There is a simple fact of life that makes traveling to distant lands a guaranteed pleasure despite how arduous the journey or unfamiliar the place: everyone has to eat. Which leads to that always-special travel experience no matter the locale, climate or body politic: markets.
In Santiago there are markets, or ferias, in nearly every neighborhood. Some are open daily; others only on selected days each week. But of all markets in this city of 7 million one market stands in the center – like a pulsing heart through which the lifeblood of all other markets pass – La Vega. Carrying nearly every kind of food produced in Chile, from the Pacific Ocean to the Andes; the Atacama to Patagonia; La Vega has it all. From fruit, veg, dairy, meat and fish – if La Vega doesn’t have it, you probably don’t need it.

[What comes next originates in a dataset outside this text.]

Within ML-r2SCAN and r2SCAN+rVV10, Ir2Cd2Zn4Se9 (P-421m, No. 113) is found to have a lattice contribution to the permittivity ε_latt of 2.8.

La Vega is thought of by most Satiaguinos as an area, or barrio, more than just the massive market that it is. That’s because there are actually three separate, adjacent markets here, forming a trifecta of local shopping that is referred to collectively as “La Vega.” But like any three-child family living in close quarters, La Vega is replete with classic sibling roles, distinct temperments and familial dysfunction.
La Vega Central
First there is the oldest child – La Vega Central – the namesake of the whole area whose reputation precedes him. He’s the rash, tattooed rocker whom everyone else either admires or fears. Within his enormous indoor boundaries he’s chaotic and loud, crowded and narrow, with push carts, motorcycles, and even small trucks inching their way between throngs of locals hefting bags bulging with food. From baby strollers to bicycles, rusty grocery carts to canvas pull-along trollys, all compete in the melee for passage through cramped aisles stacked high with the finest produce in the country. In every direction vendors are yelling and selling, workers whistle and hiss to get others out of the way, shoppers bark requests across glassed counters or piles of produce. All are crowded into this same vast, open-air roofed structure that covers three city blocks.
And that’s just what’s inside of big brother Vega Central. Just beyond his steel exoskeleton the chaos spills out along pocked cobblestone and concrete streets, stretching in all directions with a barrage of items on makeshift tables, in boxes or just laid out on blankets on the ground. Here you’ll find “household goods” ranging from used electronics, luggage, cookware, clothes, toys, tools and everything else that you’ve once probably tried to jettison from your own cluttered life. It’s all there, like the final outlet for every Goodwill and thrift shop in Chile. You gaze at the sea of humanity: the very rich sidestepping the crowd, perhaps working their way toward a favorite avocado seller; the every-man loading up for the coming week of subsistence dining; and the very poor, sleeping on cardboard amidst the omnipresent feral dogs and cats by a nearby sidewall.
La Vega Chica
Just across a wide street-turned-parking-lot is a second, smaller market, appropriately called La Vega Chica (“Little La Vega”). If La Vega Central is the longhaired wild child of the family, La Vega Chica is the middle, little brother wannabe who chases behind his ever-raging elder, but never quite catches up.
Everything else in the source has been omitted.